▸ **Work to be completed**
Write out the lines from the top of the material through the line with "DFT (r2SCAN) gives the (1 0 1)", exactly and with nothing added.

/---

Simulation summary

DFT (r2SCAN) gives the (1 0 1) face of SrAuZn3 in I4mm (outermost layer a half layer of Sr, subsurface Zn and Zn) a work function of 2.91 eV.
r2SCAN with HSE06 band edges predicts that N on O's site in Ba2TmNbO6 in Fm-3m (remark: further charges may be stable) has a number of singly occupied orbitals in the +3 charge state of 0.00, a number of singly occupied orbitals in the +2 charge state of 1, a number of singly occupied orbitals in the 0 charge state of 1 and a number of singly occupied orbitals in the -1 charge state of 0.00.
DFT (r2SCAN) gives the (1 0 0) face of potassium barium phosphate (KBaPO4) in Pnma (outermost layer Ba, subsurface O, from the bulk band edges) an E_vac − E_VBM of 4.24 eV.
r2SCAN+U on a learned potential's paths predicts that oxygen vacancy hopping in pyrochlore Mn2Sc2O7 (ion charge: -2, path: the easiest) has a migration energy barrier of 0.79 eV.
DFT (r2SCAN) predicts that the (0 1 1) face of ErRh3Si2 in Imma (outermost layer a half layer of Rh, subsurface Er) has a work function of 3.20 eV.
DFT (r2SCAN) gives the (0 0 1) face of thorium germanate (ThGeO4) in I4_1/a (outermost layer 2 O, subsurface ThGe, from the bulk band edges) an electron affinity (EA) of 2.50 eV.
DFT (r2SCAN) predicts that Ti5NbO12 in C2/m has a saturation magnetic polarisation J_s of 0.057 T and a spin polarization of the density of states at the Fermi level of 75 %.
r2SCAN+rVV10 predicts that the (0 0 1) face of SrSb2 in P2_1/m (outermost layer Sb, subsurface Sr) has an average surface stress (f_xx + f_yy)/2 (positive in tension) of -1.6 N/m.
DFT (r2SCAN) predicts that the (1 1 0) face of Zr6ZnSn in Pm-3 (outermost layer a half layer of ZnSn, subsurface 2 Zr) has a shift of the outer Zn atoms toward the vacuum, relative to the slab midplane of -0.40 Å and a shift of the outer Sn atoms toward the vacuum, relative to the slab midplane of -0.09 Å.
DFT (r2SCAN) gives the (1 0 0) face of CaLaPdZn in Amm2 (outermost layer CaPd, subsurface LaZn) a work function of 2.99 eV.
DFT (r2SCAN) gives the (001) surface of Pd5Se in C2/m (ending in half a plane of Se over Pd) a shift of the outer Se atoms toward the vacuum, relative to the slab midplane of -0.47 Å.
DFT (r2SCAN) gives the (100) surface of Gd2SiO5 in P21/c (ending in O over Gd, O and SiO) a site-projected magnetic moment of the outermost Gd atoms of 6.81 Bohr magnetons.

According to DFT-LDA, IrNiSi₄ (R3̄m) has a formation energy of -0.5 eV/atom.

According to MS-B86bl, Hf₂InN (R3m) has a formation energy of -1.0 eV/atom.

At the r2SCAN meta-GGA level, ordered Sn₀.₄Si₀.₁Ge₀.₅ (Cm) shows a formation energy of 0.1 eV/atom.

At the r2SCAN+SOC level, ordered PbS₀.₂Se₀.₄Te₀.₄ (R3m) (remark: doubtful: the gap is so narrow that the bands may be crossed or inverted) shows a theoretical smallest direct gap of 0.120 eV.

According to HSEsol, Sr₆STeSe₄ (C2/m) has a theoretical smallest direct gap of 3.292 eV.

According to PET-OMat-S (machine-learned potential), CsOsF₆ (R3̄) has a lowest optical phonon at the zone centre (negative if imaginary) of 46.19 cm⁻¹.

According to SCAN+rVV10, In2AlGaB2As6 (P1) (remark: doubtful: it includes the strain energy of another functional's geometry) has a formation energy of -0.1 eV/atom.

According to PET-OMat-S (machine-learned potential), ordered Mg₀.₂Hg₀.₆Zn₀.₂Te (R3m) has a shear modulus (Hill average) of 14.61 GPa, a Young's modulus (Hill average) of 38.31 GPa, an elastic constant C11 of 56.49 GPa, an elastic constant C12 of 23.00 GPa, an elastic constant C13 of 20.99 GPa and an elastic constant C33 of 61.71 GPa.

At the r2SCAN+D3(BJ) level, AsP₇ (P1) shows a mean distance from As to its 3 nearest neighbours of 2.345 Å.

According to HSE06 hybrid DFT, CsPdO₆Cl (P312) has a volume of 15 Å³/atom.

At the HSE06 hybrid DFT level, LuCuSi (P6₃mc) shows a formation energy of -0.7 eV/atom.

According to DFT-LDA, In₂SnS (I4̄2d) ((001)-plane biaxial strain: -0.75%) (remark: without LO-TO splitting) has a highest zone-center phonon of 240 cm-1.

At the DFT (PBEsol) level, Rb₂MgC₂O₆ (R3̄m) (remark: doubtful) shows a hole mass (harmonic mean over directions) of 1.777 m_e.

At the r2SCAN meta-GGA level, Nb₂Ru (P3̄m1) shows a density of 9.709 g/cm³, a mean distance to the nearest neighbour of 2.748 Å, a lattice constant a of 4.526 Å, a lattice constant c of 5.532 Å and a mean distance from the Nb site to its 14 nearest neighbours of 2.955 Å.

At the DFT (PBEsol) level, Y2VIr3 (R-3m) shows a formation energy of -0.8 eV/atom.

At the PET-MAD-S 1.6 (machine-learned potential) level, Ta₂Cu (P2₁/m) shows a lowest optical phonon at the zone centre (negative if imaginary) of 77.54 cm⁻¹.

According to GAM, Zn₃InGaSe₆ (R3m) (remark: doubtful: the cells may differ in a second way, such as a distortion that only some of them made, so their differences needn't come from the stated change) has a formation energy of -0.4 eV/atom.

According to rMS-RPBEl, MgAgAs (P4/nmm) has a density of states within about 0.2 eV of the Fermi level of 0.067 states/eV per atom.

At the MACE-MPA-0 (machine-learned potential) level, HgAl₄As₄S (R3m) (at the lattice parameters of HgGa₄As₄S) shows a lowest optical phonon at the zone centre (negative if imaginary) of 23.04 cm⁻¹.

According to SG4, Na₂SnF₆ (P3̄1m) has a shear modulus (Hill average) of 21.69 GPa, a Young's modulus (Hill average) of 55.00 GPa, an elastic constant C11 of 61.61 GPa, an elastic constant C12 of 22.65 GPa and an elastic constant C13 of 30.99 GPa.

At the r2SCAN meta-GGA level, TiCu₃Ga₄ (P4/mmm) shows a density of states within about 0.2 eV of the Fermi level of 0.475 states/eV per atom.

At the DFT-LDA level, ReIr5 (Cmmm) (+3% biaxial strain in the (001) plane) shows a volume of 14 Å³/atom.

According to DFT (PBEsol), ordered Cd₀.₅Hg₀.₅S₀.₂₅Se₀.₂₅Te₀.₅ (Cmm2) has a formation energy of -0.3 eV/atom.

At the DFT (PBEsol) level, Ba₂P (Fm3̄m) shows a lowest optical phonon at the zone centre (negative if imaginary) of 75.13 cm⁻¹ and an electrons' mean free path at 300 K of 3.502 nm.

Computed values

ordered Cd0.5Hg0.5Se (space group P3m1, #156) by PBEsol => elastic stiffness constant C44 11.97 GPa, ν_VRH 0.374, polycrystalline longitudinal sound velocity 3.211 km/s, v_t (polycrystal) 1.438 km/s, θ_D^el 157.8 K
Ir2 Pt1 Rh1 (space group I4/mmm, #139) by WC+SOC => electronic density of states near the Fermi level (within about 0.2 eV) 1.241 states/eV per atom, avg. Fermi velocity v_F 3.994 10⁵ m/s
We ran PBEsol on ThGeSe [I4/mmm, tetragonal] and found that its E_f is -1.32 eV per atom.
We ran optB88-vdW on RuCoGeAl [P4mm, tetragonal] (remark: doubtful: it includes the strain energy of another functional's geometry) and found that its E_f is -0.32 eV per atom.
We ran PBE+D2 on Zn2SeTe [R3m] (remark: doubtful: it includes the strain energy of another functional's geometry) and found that its E_f is -0.48 eV per atom.
We ran PET-OMAD-S (machine-learned potential) on Cd4S3Se [P3m1, trigonal] and found that its E_f is -0.61 eV per atom.
We ran MACE-MPA-0 (machine-learned potential) on GaInAsSb [Cm, monoclinic] and found that its E_f is -0.18 eV per atom.
We ran PBEsol on MoTiSi2 [Pmm2, orthorhombic] and found that its E_f is -0.47 eV per atom.
We ran PET-OMat-S (machine-learned potential) on Co2Ni5 [Immm] and found that its E_f is 0.00 eV per atom.
We ran r2SCAN on HfCrSb2 [P-3m1] (remark: not the ground state; doubtful: it includes the strain energy of another functional's geometry) and found that its E_f is -0.35 eV per atom.
When TaHfCSi [R3m, rhombohedral] is calculated with PBE (remark: doubtful: it includes the strain energy of another functional's geometry), the E_f is -0.60 eV per atom.
When BiRuFe2O6 [R3] is calculated with PBEsol (remark: not the ground state; doubtful: the run may have ended in a false, metastable or unconverged electronic or spin state), the E_f is -1.08 eV per atom.
When In2BAlN4 [I-4, tetragonal] is calculated with SevenNet-l3i5 (machine-learned potential), the E_f is -0.42 eV per atom.
When Sn2Au3Ag3 [Pm, monoclinic] is calculated with SevenNet-0 (machine-learned potential), the E_f is -0.08 eV per atom.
Computed values

Q: What does ωB97X-D3(BJ) give for the insertion channel of the gas-phase SiH2 + RhH(CO)4 reaction leading to Rh(SiH3)(CO)4?
A: The Hirshfeld charge at the Rh center of the product is 0.15 e and the Hirshfeld charge at the Si center of the product is 0.13 e.

Q: What does ωB97X-D3(BJ) give for the vapor-phase conversion of RhCl3 into RhHCl3I via HI oxidative addition (remark: a species has a lower, rearranged form)?
A: The Hirshfeld charge at the Rh center of the product is 0.37 e.

Task: estimate the ωB97X-D3(BJ) result for the gas-phase oxidative addition Rh(C2H4)Cp + HI → RhH(C2H4)CpI.
Answer: Hirshfeld charge at the Rh center of the product 0.33 e

Q: What does ωB97X-D3(BJ) give for the gas-phase oxidative addition Rh(EtCp)(CO) + HCl → RhH(EtCp)Cl(CO)?
A: The Hirshfeld charge at the Rh center of the product is 0.33 e.

Q: What does ωB97X-D3(BJ) give for the vapor-phase conversion of RhCl(PF3)2 into RhH(OH)Cl(PF3)2 via H2O oxidative addition (remark: a species has a lower, rearranged form)?
A: The Hirshfeld charge at the Rh center of the product is 0.27 e.

Q: What does ωB97X-D3(BJ) give for the gas-phase oxidative addition RhCl(PF3) + SiH2Cl2 → Rh(SiH2Cl)Cl2(PF3)?
A: The Hirshfeld charge at the Rh center of the product is 0.26 e.

Task: estimate the ωB97X-D3(BJ) result for the vapor-phase conversion of RhH(CO)3 into RhH2(SiH3)(CO)3 via SiH4 oxidative addition.
Answer: Hirshfeld charge at the Rh center of the product 0.17 e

Calculated properties

SiBr3 (hexabromodisilane) (No. 148), constrained to the SiI3 lattice | mTASK (remark: doubtful) | mean electron mass: 3.51 m_e
CsNa4Cl5 (Immm) | r2SCAN+rVV10 | mean electron mass: 0.43 m_e
RbCl (R3m) | HSE | mean electron mass: 0.44 m_e; vs lab value: RbCl (Fm-3m): electron mass 1 m_e (polaron mass, low magnetic field, approximate, cyclotron resonance)
GaAlSe2 (No. 187) | r2SCAN+rVV10 | mean electron mass: 0.57 m_e
Cs2CdSi (No. 63) | r²SCAN | mean electron mass: 0.36 m_e
C9H6CrO3 ((benzene)tricarbonylchromium) (No. 11), under 1 GPa pressure | DFT-LDA | mean electron mass: 2.75 m_e
Sr2AuBiO6 (No. 12) | HSE (remark: doubtful) | mean electron mass: 0.61 m_e
HgZn4Te5 (R3m), +1% uniaxial strain along [0001] | GGA-PBEsol | mean electron mass: 0.05 m_e
TlNO2 (P3121), +2.4% biaxial strain in the (0001) plane, other dimensions held | r²SCAN | mean electron mass: 1.16 m_e
chalcopyrite copper aluminum sulfide, +1% biaxial strain parallel to (001) | GGA-PBEsol | mean electron mass: 0.20 m_e; vs lab value: unstrained CuAlS2 (I-42d): electron mass 0.12 m_e (single crystal, exciton reflectivity analysis)
GaVO4 (Pnc2), on the lattice of GaNbO4 | mBEEF (remark: doubtful) | mean electron mass: 1.93 m_e
Cs2LiNF6 (Fm-3m) | HSE | mean electron mass: 1.63 m_e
DFT results

HSE06 gives Cu2O(SO4) [C2/c] a net magnetization of 0.0 μB per atom. Experimentally, CuS0.5O2.5 (alloy, C2/m) has a saturation moment per atom of 0.0575 μB (along b, 1.5 K, neutron diffraction).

| compound | case | functional | remark | enthalpy of mixing from the two-dimensional end members HfSn<sub>2</sub>S<sub>6</sub> and HfMo<sub>2</sub>S<sub>6</sub> of the same structure type [meV atom⁻¹] |
|---|---|---|---|---|
| HfSnMoS6 | sheet | DFT-PBEsol | doubtful: the cell and its end members may not have kept one structure | 47.47 |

First-principles data

Formula & Symmetry & Case & experimental value & Method & Remark & Result \\
\hline
tetragonal Al5 As3 P2 & #119 & P = 6 GPa & - & r2SCAN & - & unit cell dimension a 3.877 angstrom; unit-cell parameter c 27.35 angstrom; density 3.407 g/cc; average nearest-neighbor distance 2.367 angstrom; shortest As–X distance (X in the first shell) 2.394 angstrom; longest center-to-vertex distance in the As coordination polyhedron 2.395 angstrom \\
orthorhombic Cu1 Ga1 Pt2 & #47 & - & - & r²SCAN+SOC & - & N(E) within ~0.2 eV of EF 0.249 states/eV per atom; average electron speed at the Fermi level 8.563 10⁵ m/s \\
orthorhombic SiSe2 (silicon(IV) selenide) & #43 & at the lattice parameters of GeSe2 & - & PBEsol & - & lowest q = 0 optical phonon frequency ν_opt (minus sign if imaginary) 20.63 cm⁻¹ \\
hexagonal N5 Nb3 Ti2 & #187 & - & - & PET-OMat-S (machine-learned potential) & - & atomic volume 10.6 Å³/atom \\
cinnabar (HgS) & P3221 & - & a = 4.149, c = 9.495 Å (cinnabar, 298 K, X-ray diffraction), density 8.09 g/cm³ (vermilion) & rVV10 & - & unit cell dimension a 4.250 angstrom; unit-cell parameter c 9.700 angstrom; density 7.640 g/cc; average nearest-neighbor distance 2.442 angstrom \\
tetragonal Ag1 O4 Sc1 Sn1 & #82 & - & - & r2SCAN & without LO-TO splitting & top zone-centre optical mode 754 cm⁻¹ \\
rhombohedral SnTe2 (tin ditelluride) & #166 & - & - & r²SCAN+D3(BJ) & without LO-TO splitting & top zone-centre optical mode 184 cm⁻¹ \\
PNS & P32 & - & - & r2SCAN & - & lowest q = 0 optical phonon frequency ν_opt (minus sign if imaginary) 87.41 cm⁻¹; direction-averaged optical dielectric constant 5.578; static refractive index n(0) averaged over directions 2.362; signed birefringence (nε − nω) 0.019 \\
KTaO3 & Pm-3m & -2.4% uniaxial strain along [001] & unstrained KTaO3 (Pm-3m): volume 12.69 Å³/atom (298 K, diffraction) & PBEsol & - & atomic volume 12.4 Å³/atom \\
rock-salt HfN & Fm-3m & +1.6% uniaxial strain along [111], other dimensions held & HfN (Fm-3m): plasma energy 7.3 eV (film, 295 K, Drude-Lorentz fit to published optical spectra) & r2SCAN & doubtful: the differences between the cells may be largely numerical noise or rounding & directionally averaged bare plasma frequency 9.199 eV \\
cubic BeTe (beryllium telluride) & #216 & under +2.25% shear between [110] and [001] & unstrained BeTe (zinc blende, F-43m): smallest direct gap 4.1 eV (300 K, optical reflection) & MS1 & - & computed lowest direct band-gap energy E_dir 3.857 eV \\
hexagonal Al1 Au2 Ta1 & #194 & - & - & rev-vdW-DF2 & - & computed band gap Eg 0.00 eV \\
Rh & P63/mmc & +1% biaxial strain in the (0001) plane & - & PBEsol+DMFT & - & max. long-lived d moment (PM state) 0.158 Bohr magnetons; largest instantaneous d-electron local moment 1.332 Bohr magnetons; m*/m_band 1.241 \\
ScSi2 & Cmcm & - & - & HSE12s+SOC & - & N(E) within ~0.2 eV of EF 0.302 states/eV per atom \\
purple plague (gold dialuminide) & #225 & biaxially strained by -1.5% in the (111) plane & - & optB86b-vdW & without LO-TO splitting & top zone-centre optical mode 269 cm⁻¹ \\
trigonal F6 In1 Sb1 V1 & #143 & biaxially strained by -1% in the (0001) plane & - & rVV10 & - & magnetization M 0.33 μB per atom \\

| Compound | Symmetry | Case | Method | Remark | Result |
|---|---|---|---|---|---|
| rhombohedral vanadium(IV) selenide | R3m, no. 160 | - | r2SCAN+D3(BJ) | - | density of states within about 0.2 eV of the Fermi level 0.388 states/eV per atom; spin polarisation near the Fermi level 17.88 %; largest spin moment on one atom 1.207 μB |
| tetragonal TiNi2In | P4/mmm, no. 123 | - | HSE06 hybrid DFT | without LO-TO splitting | highest zone-center phonon 286 cm⁻¹ |
| orthorhombic Pb3HgS4 | Pmm2, no. 25 | - | HSEsol | - | calculated band gap 0.21 eV |
| orthorhombic Al3BAs3Sb | Amm2, no. 38 | - | HSE06 hybrid DFT | - | calculated smallest direct gap 1.425 eV |
| monoclinic C4H10Se | P21, no. 4 | at p = 3 GPa | mTASK | - | hole mass (harmonic mean over directions) 4.455 m_e |
| cubic SrAlBr6 | Fm-3m, no. 225 | - | r2SCAN-L | - | density of states within about 0.2 eV of the Fermi level 1.185 states/eV per atom |
| tetragonal FeCo2Al3 | I4/mmm, no. 139 | - | EAM (force field) | - | volume 13.1 Å³ per atom |
| orthorhombic C6H2Br2N2O | P212121, no. 19 | at p = 4 GPa | r2SCAN+D3(BJ) | - | electron effective mass 3.24 electron masses |
| hexagonal Ti2Co3Si | P63/mmc, no. 194 | - | DFT (PBEsol) | - | volume 11.9 Å³ per atom |
| tetragonal Ag2PbSiO4 | I-4, no. 82 | - | HSE12s | - | calculated smallest direct gap 2.811 eV |
| cubic Hf3Al | Pm-3n, no. 223 | - | r2SCAN meta-GGA | - | calculated band gap 0.00 eV |
| monoclinic BaSrTl4S4 | P2/m, no. 10 | - | N12 | doubtful | electron effective mass 0.37 electron masses |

Within r²SCAN+SOC, neutral Ir on the In site in IrZnIn2 (P63/mmc) (cell size N_atoms = 32) is found to have a density of states within about 0.4 eV of the Fermi level of 0.331 states/eV per atom. Within HSE06 hybrid DFT, a neutral Mg vacancy (13-fold site) in Mg2Ga (P31m) (54-atom cell) is found to have a density of states within about 0.4 eV of the Fermi level of 0.304 states/eV per atom. FeCoSi (Pnma) was studied in DFT (PBEsol), where its density of states within about 0.4 eV of the Fermi level equals 1.123 states/eV per atom, its spin polarisation near the Fermi level equals -29.26 % and its largest spin moment on one atom equals 1.510 μB. A neutral vacancy on the Al sublattice (next to 1 N) in GaAl2N2As (P1) (cell size N_atoms = 24) was studied in DFT (PBEsol), where its density of states within about 0.4 eV of the Fermi level equals 0.175 states/eV per atom. Within HISS, a neutral vacancy on the Mg sublattice (next to 5 Au and 8 Mg) in Mg3ZrAu2 (Pmc21) (cell size N_atoms = 24) is found to have a density of states within about 0.4 eV of the Fermi level of 0.414 states/eV per atom. Neutral Y on the Rh site in Y2RhSi2 (C2/m) (cell size N_atoms = 30) was studied in r2SCAN meta-GGA, where its density of states within about 0.4 eV of the Fermi level equals 0.587 states/eV per atom. Neutral In on the Sc site in Sc2IrInO8 (Cmmm) (cell size N_atoms = 24) was studied in MS-PBEl, where its density of states within about 0.4 eV of the Fermi level equals 0.434 states/eV per atom. Within HSE06 hybrid DFT, a neutral interstitial H atom in CaAu2Ge2 (I4/mmm) (cell size N_atoms = 25) is found to have a density of states within about 0.4 eV of the Fermi level of 0.256 states/eV per atom. VPd3 (P63/mmc) was studied in HSE06 hybrid DFT (remark: doubtful: the run may have ended in a false, metastable or unconverged electronic or spin state), where its density of states within about 0.4 eV of the Fermi level equals 0.560 states/eV per atom, its spin polarisation near the Fermi level equals 53.50 % and its largest spin moment on one atom equals 2.153 μB. Sc3ZrGa12 (P4/mmm) was studied in BEEF-vdW, where its density of states within about 0.4 eV of the Fermi level equals 0.369 states/eV per atom. TaMo10 (C2/m) was studied in v2-sregTM, where its density of states within about 0.4 eV of the Fermi level equals 0.587 states/eV per atom. Within HSE12s, Sb incorporated on the Sn sublattice in Rh3BSn (I4/mcm) (1/6 substitution) is found to have a density of states within about 0.4 eV of the Fermi level of 0.300 states/eV per atom. Within rVV10, Ge incorporated on the S sublattice in 1T-niobium disulfide (1/18 substitution) is found to have a density of states within about 0.4 eV of the Fermi level of 0.544 states/eV per atom. IrNiCuAg4 (Cm) was studied in vdW-DF-C09, where its density of states within about 0.4 eV of the Fermi level equals 0.789 states/eV per atom. Within r2SCAN meta-GGA, Li incorporated on the Ta sublattice (6-fold site) in ε-tantalum nitride (P-62m) (1/18 substitution) is found to have a density of states within about 0.4 eV of the Fermi level of 0.163 states/eV per atom. Within r²SCAN+rVV10, Pt incorporated on the Pd sublattice (next to 2 Au and 10 Pd) in Pd7Au (Fm-3m) (1/28 substitution) is found to have a density of states within about 0.4 eV of the Fermi level of 1.452 states/eV per atom.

DFT results

W$_4$IrPt$_3$ [Fmm2, No. 42], [010] axis strained uniaxially by +1.6% by BEEF-vdW => density of states within about 0.2 eV of the Fermi energy 0.595 states/eV per atom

Simulation summary

tetragonal Ca$_{2}$Sn$_{2}$SeS$_{3}$ (space group I4/mmm, tetragonal) was studied in WC, where its ΔH$_{mix}$ relative to CaSnS$_{2}$ (P4/mmm) and CaSnSe$_{2}$ (P4/mmm) equals 4.079 meV atom⁻¹.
DFT results

gas-phase dissociative electron attachment e⁻ + Zn(OH)(hfac) → Zn(OH) + hfac⁻, hfac: hexafluoroacetylacetonato by r2SCAN-D4//ωB97X-D3(BJ) (remark: not checked against measurements) -> Eth (thermochemical, 0 K) 0.18 eV
Cl-loss channel forming IrCl2(OH)⁻ in DEA to gaseous IrCl3(OH) by PBE0-D3(BJ)//ωB97X-D3(BJ) (remark: not checked against measurements) -> Eth (thermochemical, 0 K) -0.32 eV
DFT results

r2SCAN+rVV10 predicts that NaLi2InBr6 (R3) has an absolute value of the nuclear quadrupole coupling constant of indium of 0.768 MHz and a highest pure quadrupole resonance frequency of indium of 0.128 MHz.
crystal; symmetry; system; theory; remark; result; observed
K2Cd2OSe2; C2/m, monoclinic; -; LDA; -; calculated lowest direct band-gap energy E_dir 1.258 eV; -
Sn7S2Se2Te3; R-3m, rhombohedral; lattice parameters set to Pb7S2Se2Te3 values; HSE06; -; calculated lowest direct band-gap energy E_dir 0.220 eV; -
ordered Mo0.25W0.75O3; Pm, monoclinic; (001)-plane biaxial strain: +0.8%; SCAN0; -; calculated lowest direct band-gap energy E_dir 3.335 eV; -
Ra2SrBr6; P-62m, hexagonal; lattice parameters set to Ba2SrBr6 values; LAK; -; calculated lowest direct band-gap energy E_dir 4.375 eV; -
Y2H2SeS3; Pm, monoclinic; -; LDA; -; calculated lowest direct band-gap energy E_dir 2.078 eV; -
silicon(IV) fluoride; I-43m, cubic; pressure: 8 GPa; DD-r2SCANH; -; calculated lowest direct band-gap energy E_dir 15.82 eV; -
scandium dioxide; C2/m, monoclinic; uniaxial strain ∥ [100]: +3%, transverse dimensions constant; HSE06; -; "calculated lowest direct band-gap energy E_dir 5.337 eV; elastic strain energy 10.32 meV atom⁻¹; uniaxial stress σ (positive in tension) 10.23 GPa"; -
Ba2MgSe2I2; I4/mmm, tetragonal; -; HSE06; -; calculated lowest direct band-gap energy E_dir 3.079 eV; -
Ag5BiF8; C2/m; -; WC; -; calculated lowest direct band-gap energy E_dir 1.421 eV; -
ordered Mg0.5Zn0.5S; R3m, rhombohedral; -; HSE12; -; calculated lowest direct band-gap energy E_dir 4.004 eV; -
Cd2HgSeTe2; Cm, monoclinic; applied [001]–[010] shear of +3.38%; r2SCAN; -; calculated lowest direct band-gap energy E_dir 0.428 eV; -
Mg2CdZnS4; R3m; -; B1WC; -; calculated lowest direct band-gap energy E_dir 2.278 eV; -
Cs5H3F2; C2/m, monoclinic; (001)-plane biaxial strain: -1.2%; HSE06; -; calculated lowest direct band-gap energy E_dir 3.894 eV; -
ordered Mg0.5Cd0.5Se; P-4m2, tetragonal; (100)-plane biaxial strain: -1.5%; r2SCAN; -; calculated lowest direct band-gap energy E_dir 1.904 eV; -
SnGeSeTe; Pmc21; -; SCAN+rVV10; -; calculated lowest direct band-gap energy E_dir 0.624 eV; -
dilanthanum trisulfide; C2/m, monoclinic; -; HSE06; -; calculated lowest direct band-gap energy E_dir 2.996 eV; La2S3 (γ, Th3P4-defect structure, I-43d): optical gap = 2.8 eV
GaAl3N4; P-4m2; -1% biaxial strain in the (100) plane; EV93; -; calculated lowest direct band-gap energy E_dir 3.600 eV; GaAl3N4 (alloy, P63mc): band gap = 5.2 eV (film, doped, 295 K, photoluminescence)
HfSnS2Se2; Cm, monoclinic; -1.5% [001] uniaxial strain; HSE06+D3(BJ); -; "calculated lowest direct band-gap energy E_dir 1.076 eV; elastic strain energy 1.714 meV atom⁻¹; uniaxial stress σ (positive in tension) -1.593 GPa"; -
In2GeBr2I2; C2/m, monoclinic; -; PBEsol; -; calculated lowest direct band-gap energy E_dir 1.094 eV; -
BaLaAuO4; I4mm, tetragonal; -; HSE06; doubtful; calculated lowest direct band-gap energy E_dir 1.029 eV; -
K2SrZn2S4; C2/m, monoclinic; -; TASK; -; calculated lowest direct band-gap energy E_dir 4.064 eV; -
Na3SbS4; I-43m; -; r2SCAN-L; -; calculated lowest direct band-gap energy E_dir 2.212 eV; -
ScCu2GaO4; P-3m1, trigonal; (0001)-plane biaxial strain: +0.75%; LDA; -; calculated lowest direct band-gap energy E_dir 1.463 eV; -
RbIrSe2; R-3m, rhombohedral; lattice parameters set to KIrSe2 values; GAM; -; calculated lowest direct band-gap energy E_dir 1.193 eV; -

Compound & Space group & Theory & Density of states at the Fermi level [states/eV per atom] & Spin polarization near E$_F$ [%] & Largest atomic spin magnetic moment [Bohr magnetons] & experiment \\
\hline
CePd2Si2 & I4/mmm & DFT (PBEsol) & 1.030 & 15.40 & 0.268 & ordered moment 0.7 μB (for Ce) \\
DFT results

Calculations on gaseous i-C3F7 (name: heptafluoroisopropyl radical) with ωB97X-D3(BJ) yield a minimum C atomic spin population (Hirshfeld) of 0.06 and a most positive spin population of an individual carbon atom from Hirshfeld analysis of 0.65. Calculations on gaseous C2F3Br⁺ (doublet, cation of: bromotrifluoroethylene) with ωB97X-D3(BJ) yield a minimum C atomic spin population (Hirshfeld) of 0.27, a most positive spin population of an individual carbon atom from Hirshfeld analysis of 0.28 and a spin population (Hirshfeld) of the bromine atom of 0.21. With ωB97X-D3(BJ), we obtain for gaseous C2F5CN⁺ (doublet, much stretched, cation of: pentafluoropropionitrile) (remark: DFT may falsely share the charge between the ion's pieces) a minimum C atomic spin population (Hirshfeld) of 0.00, a most positive spin population of an individual carbon atom from Hirshfeld analysis of 0.24 and a spin population (Hirshfeld) of the nitrogen atom of 0.15. Calculations on gaseous c-C3F6⁺ (doublet, rearranged, cation of: hexafluorocyclopropane) with ωB97X-D3(BJ) yield a minimum C atomic spin population (Hirshfeld) of 0.06 and a most positive spin population of an individual carbon atom from Hirshfeld analysis of 0.30.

\---

▸ **Result of this exercise**
Simulation summary

DFT (r2SCAN) gives the (1 0 1) face of SrAuZn3 in I4mm (outermost layer a half layer of Sr, subsurface Zn and Zn) a work function of 2.91 eV.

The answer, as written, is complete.